PROVIDED TEXT
September 27 1998 AFRICA

A damaged reputation: Mandela's forlorn claims that the bungled South
African invasion of Lesotho was to restore democracy has convinced few at
home or abroad

Lesotho fires reveal Mandela the weak
by R W Johnson
Johannesburg

THE television images could not have been starker. On the one hand the
hallowed figure of Nelson Mandela receiving one award after another on his
triumphal progress across North America, a symbol of liberation and peace;
on the other South African troops meeting furious popular resistance as they
invaded tiny Lesotho, its civilians savagely beaten, and the capital,
Maseru, in flames.

Although South Africa's state-controlled radio and television stations
sought to soften and downplay these images, there was no doubt that popular
opinion was far more critical.

Day after day the opposition-minded Citizen newspaper roundly denounced
Mandela and his deputy, Thabo Mbeki, for refusing to break their long
foreign tours (Mbeki was in Malaysia for the Commonwealth games) during the
crisis.

WORK TO COMPLETE
According to the article on the South African invasion of Lesotho, which newspaper denounced Mandela and his deputy day after day for refusing to break their long foreign tours?

DATA FOR REVIEW
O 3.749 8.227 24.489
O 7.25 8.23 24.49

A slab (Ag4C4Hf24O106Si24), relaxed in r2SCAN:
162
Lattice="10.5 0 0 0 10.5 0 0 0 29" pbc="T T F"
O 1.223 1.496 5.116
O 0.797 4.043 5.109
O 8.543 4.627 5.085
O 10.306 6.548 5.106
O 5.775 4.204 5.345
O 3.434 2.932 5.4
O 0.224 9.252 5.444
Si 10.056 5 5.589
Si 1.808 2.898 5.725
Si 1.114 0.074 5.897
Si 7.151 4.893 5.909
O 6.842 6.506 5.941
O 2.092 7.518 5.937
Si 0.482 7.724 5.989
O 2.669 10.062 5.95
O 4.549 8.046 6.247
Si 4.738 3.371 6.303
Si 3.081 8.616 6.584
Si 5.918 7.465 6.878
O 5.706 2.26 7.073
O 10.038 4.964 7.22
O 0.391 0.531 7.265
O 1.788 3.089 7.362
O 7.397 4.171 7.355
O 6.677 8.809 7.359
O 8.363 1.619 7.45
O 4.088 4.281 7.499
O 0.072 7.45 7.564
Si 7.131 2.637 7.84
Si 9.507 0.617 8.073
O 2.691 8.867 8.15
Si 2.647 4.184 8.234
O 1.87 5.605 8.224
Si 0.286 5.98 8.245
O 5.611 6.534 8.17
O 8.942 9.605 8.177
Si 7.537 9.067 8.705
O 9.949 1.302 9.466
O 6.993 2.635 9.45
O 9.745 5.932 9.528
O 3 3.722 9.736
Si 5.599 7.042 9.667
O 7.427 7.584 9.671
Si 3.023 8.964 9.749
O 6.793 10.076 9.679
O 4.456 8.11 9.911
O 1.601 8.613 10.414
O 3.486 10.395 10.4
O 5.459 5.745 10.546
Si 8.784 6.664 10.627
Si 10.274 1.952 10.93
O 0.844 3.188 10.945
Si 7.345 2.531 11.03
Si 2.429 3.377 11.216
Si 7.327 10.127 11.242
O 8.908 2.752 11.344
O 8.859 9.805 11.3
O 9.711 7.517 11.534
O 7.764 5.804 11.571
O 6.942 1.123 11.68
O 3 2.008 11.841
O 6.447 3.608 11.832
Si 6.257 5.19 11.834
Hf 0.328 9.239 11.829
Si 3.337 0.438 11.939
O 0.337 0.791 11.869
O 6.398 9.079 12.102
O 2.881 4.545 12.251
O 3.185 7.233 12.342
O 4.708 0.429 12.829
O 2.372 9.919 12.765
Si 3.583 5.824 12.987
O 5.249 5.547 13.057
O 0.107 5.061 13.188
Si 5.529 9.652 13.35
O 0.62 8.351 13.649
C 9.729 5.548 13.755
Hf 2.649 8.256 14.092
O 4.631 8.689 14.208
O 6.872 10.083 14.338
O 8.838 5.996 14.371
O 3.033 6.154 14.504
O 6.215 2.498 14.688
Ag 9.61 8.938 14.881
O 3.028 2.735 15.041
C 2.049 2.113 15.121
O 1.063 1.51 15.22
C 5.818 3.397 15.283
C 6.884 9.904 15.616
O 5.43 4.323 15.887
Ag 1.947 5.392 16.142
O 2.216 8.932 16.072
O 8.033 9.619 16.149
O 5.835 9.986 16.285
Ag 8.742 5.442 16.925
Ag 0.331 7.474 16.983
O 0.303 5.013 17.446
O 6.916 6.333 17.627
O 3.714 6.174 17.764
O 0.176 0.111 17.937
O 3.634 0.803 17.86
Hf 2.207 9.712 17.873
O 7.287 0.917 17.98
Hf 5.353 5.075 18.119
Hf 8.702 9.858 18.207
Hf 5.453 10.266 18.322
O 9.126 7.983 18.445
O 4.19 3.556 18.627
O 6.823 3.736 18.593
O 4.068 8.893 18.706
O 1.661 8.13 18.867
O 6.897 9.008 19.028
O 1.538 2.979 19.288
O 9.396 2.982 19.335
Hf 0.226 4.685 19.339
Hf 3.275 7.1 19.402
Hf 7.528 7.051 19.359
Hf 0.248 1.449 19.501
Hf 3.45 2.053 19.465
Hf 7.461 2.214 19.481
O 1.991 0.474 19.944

--

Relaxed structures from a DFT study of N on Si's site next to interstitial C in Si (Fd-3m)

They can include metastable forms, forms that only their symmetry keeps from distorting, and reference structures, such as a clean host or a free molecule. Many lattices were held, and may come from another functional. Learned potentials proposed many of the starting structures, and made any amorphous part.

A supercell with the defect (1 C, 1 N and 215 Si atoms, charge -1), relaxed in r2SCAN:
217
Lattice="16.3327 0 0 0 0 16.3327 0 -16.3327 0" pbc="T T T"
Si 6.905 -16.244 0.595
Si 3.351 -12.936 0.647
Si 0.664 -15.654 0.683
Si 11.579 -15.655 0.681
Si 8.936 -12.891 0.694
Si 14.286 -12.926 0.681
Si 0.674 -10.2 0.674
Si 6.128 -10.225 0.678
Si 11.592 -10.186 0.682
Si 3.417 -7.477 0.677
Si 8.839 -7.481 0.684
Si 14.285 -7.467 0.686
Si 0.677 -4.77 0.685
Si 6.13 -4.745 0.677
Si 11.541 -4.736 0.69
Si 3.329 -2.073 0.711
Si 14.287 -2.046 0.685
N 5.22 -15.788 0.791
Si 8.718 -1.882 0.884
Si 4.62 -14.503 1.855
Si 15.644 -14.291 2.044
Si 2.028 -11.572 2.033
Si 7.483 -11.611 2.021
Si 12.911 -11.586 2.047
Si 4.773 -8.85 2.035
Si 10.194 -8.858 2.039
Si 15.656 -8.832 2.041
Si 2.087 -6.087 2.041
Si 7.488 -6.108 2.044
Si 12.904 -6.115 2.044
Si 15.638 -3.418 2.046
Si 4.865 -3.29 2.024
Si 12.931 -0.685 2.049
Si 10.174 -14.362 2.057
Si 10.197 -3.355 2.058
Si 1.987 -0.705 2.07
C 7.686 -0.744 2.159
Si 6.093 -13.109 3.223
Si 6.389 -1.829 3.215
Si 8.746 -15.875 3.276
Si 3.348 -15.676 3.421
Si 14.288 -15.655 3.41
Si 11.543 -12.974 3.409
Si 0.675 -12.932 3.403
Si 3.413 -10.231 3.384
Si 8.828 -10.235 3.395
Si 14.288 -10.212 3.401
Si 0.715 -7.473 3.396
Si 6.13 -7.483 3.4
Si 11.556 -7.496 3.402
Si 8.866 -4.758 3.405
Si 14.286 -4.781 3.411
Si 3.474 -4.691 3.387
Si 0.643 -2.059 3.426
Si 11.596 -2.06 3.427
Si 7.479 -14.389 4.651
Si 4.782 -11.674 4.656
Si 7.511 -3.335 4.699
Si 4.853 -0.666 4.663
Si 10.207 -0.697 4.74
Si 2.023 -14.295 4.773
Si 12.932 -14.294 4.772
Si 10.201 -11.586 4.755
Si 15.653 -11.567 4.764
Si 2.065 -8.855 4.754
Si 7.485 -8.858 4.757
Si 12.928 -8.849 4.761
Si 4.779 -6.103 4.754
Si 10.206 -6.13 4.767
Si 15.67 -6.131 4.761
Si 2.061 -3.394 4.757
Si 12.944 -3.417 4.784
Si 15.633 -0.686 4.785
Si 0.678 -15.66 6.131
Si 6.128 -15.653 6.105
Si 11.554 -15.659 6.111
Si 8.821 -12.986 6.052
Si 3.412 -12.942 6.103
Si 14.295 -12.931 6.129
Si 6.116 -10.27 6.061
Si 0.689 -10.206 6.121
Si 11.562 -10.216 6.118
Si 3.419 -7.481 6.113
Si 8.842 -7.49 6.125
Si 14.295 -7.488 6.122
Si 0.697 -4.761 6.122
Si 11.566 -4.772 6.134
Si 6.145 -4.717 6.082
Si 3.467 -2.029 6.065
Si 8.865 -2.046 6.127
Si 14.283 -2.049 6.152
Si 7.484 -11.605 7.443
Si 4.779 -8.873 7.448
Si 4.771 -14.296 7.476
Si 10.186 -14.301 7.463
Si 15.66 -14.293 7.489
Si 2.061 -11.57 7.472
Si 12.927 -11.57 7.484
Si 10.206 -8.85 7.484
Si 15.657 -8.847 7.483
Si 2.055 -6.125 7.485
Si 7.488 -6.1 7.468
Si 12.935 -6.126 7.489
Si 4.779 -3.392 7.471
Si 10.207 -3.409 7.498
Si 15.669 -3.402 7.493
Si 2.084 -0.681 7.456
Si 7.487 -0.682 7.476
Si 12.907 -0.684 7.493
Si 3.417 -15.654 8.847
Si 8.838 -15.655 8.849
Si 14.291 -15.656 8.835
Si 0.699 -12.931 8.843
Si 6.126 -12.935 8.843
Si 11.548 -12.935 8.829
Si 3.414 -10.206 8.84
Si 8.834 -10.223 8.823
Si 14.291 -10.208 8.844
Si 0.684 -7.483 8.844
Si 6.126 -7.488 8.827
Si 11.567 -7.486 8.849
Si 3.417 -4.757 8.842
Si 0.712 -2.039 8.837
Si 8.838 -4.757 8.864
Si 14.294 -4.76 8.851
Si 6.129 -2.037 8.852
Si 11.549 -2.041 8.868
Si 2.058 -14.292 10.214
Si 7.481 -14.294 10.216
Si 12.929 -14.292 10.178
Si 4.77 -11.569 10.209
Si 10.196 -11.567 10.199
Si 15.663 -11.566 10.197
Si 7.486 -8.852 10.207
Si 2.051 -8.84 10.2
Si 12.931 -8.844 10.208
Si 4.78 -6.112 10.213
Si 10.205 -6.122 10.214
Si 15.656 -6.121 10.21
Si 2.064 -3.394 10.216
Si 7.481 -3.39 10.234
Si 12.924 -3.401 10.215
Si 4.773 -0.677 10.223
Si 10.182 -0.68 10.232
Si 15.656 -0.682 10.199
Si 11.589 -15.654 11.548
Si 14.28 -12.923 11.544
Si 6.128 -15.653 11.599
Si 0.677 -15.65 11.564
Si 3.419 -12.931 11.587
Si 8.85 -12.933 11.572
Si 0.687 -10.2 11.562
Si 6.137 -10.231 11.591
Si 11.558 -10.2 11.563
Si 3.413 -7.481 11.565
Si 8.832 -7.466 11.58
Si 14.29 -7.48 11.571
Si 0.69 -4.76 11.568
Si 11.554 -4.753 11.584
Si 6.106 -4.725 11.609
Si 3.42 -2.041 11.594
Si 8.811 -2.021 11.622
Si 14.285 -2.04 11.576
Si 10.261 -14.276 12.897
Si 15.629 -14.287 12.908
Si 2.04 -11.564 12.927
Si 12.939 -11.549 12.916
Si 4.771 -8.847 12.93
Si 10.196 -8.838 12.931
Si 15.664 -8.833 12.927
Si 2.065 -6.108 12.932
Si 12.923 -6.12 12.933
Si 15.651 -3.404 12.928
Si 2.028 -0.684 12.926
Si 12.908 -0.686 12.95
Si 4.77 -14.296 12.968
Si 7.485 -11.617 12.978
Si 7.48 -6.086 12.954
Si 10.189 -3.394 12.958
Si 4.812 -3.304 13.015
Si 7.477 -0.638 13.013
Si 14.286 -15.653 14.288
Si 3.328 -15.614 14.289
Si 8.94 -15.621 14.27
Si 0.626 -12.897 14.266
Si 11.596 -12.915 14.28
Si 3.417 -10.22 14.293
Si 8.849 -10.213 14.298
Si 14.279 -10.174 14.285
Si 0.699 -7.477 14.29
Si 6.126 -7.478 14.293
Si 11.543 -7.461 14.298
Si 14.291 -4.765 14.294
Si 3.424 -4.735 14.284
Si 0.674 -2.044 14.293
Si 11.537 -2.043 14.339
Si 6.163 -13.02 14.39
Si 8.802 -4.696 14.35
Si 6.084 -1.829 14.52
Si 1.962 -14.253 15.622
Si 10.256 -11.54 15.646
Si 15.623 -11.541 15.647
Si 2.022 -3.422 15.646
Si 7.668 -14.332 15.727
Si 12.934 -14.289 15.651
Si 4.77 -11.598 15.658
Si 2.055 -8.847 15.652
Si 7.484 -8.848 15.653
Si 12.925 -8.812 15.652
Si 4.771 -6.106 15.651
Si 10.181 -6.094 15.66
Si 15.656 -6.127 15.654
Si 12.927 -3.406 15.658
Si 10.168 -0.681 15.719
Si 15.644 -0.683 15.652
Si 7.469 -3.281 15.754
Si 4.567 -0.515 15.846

RESPONSE TO THIS EXERCISE
The opposition-minded Citizen newspaper.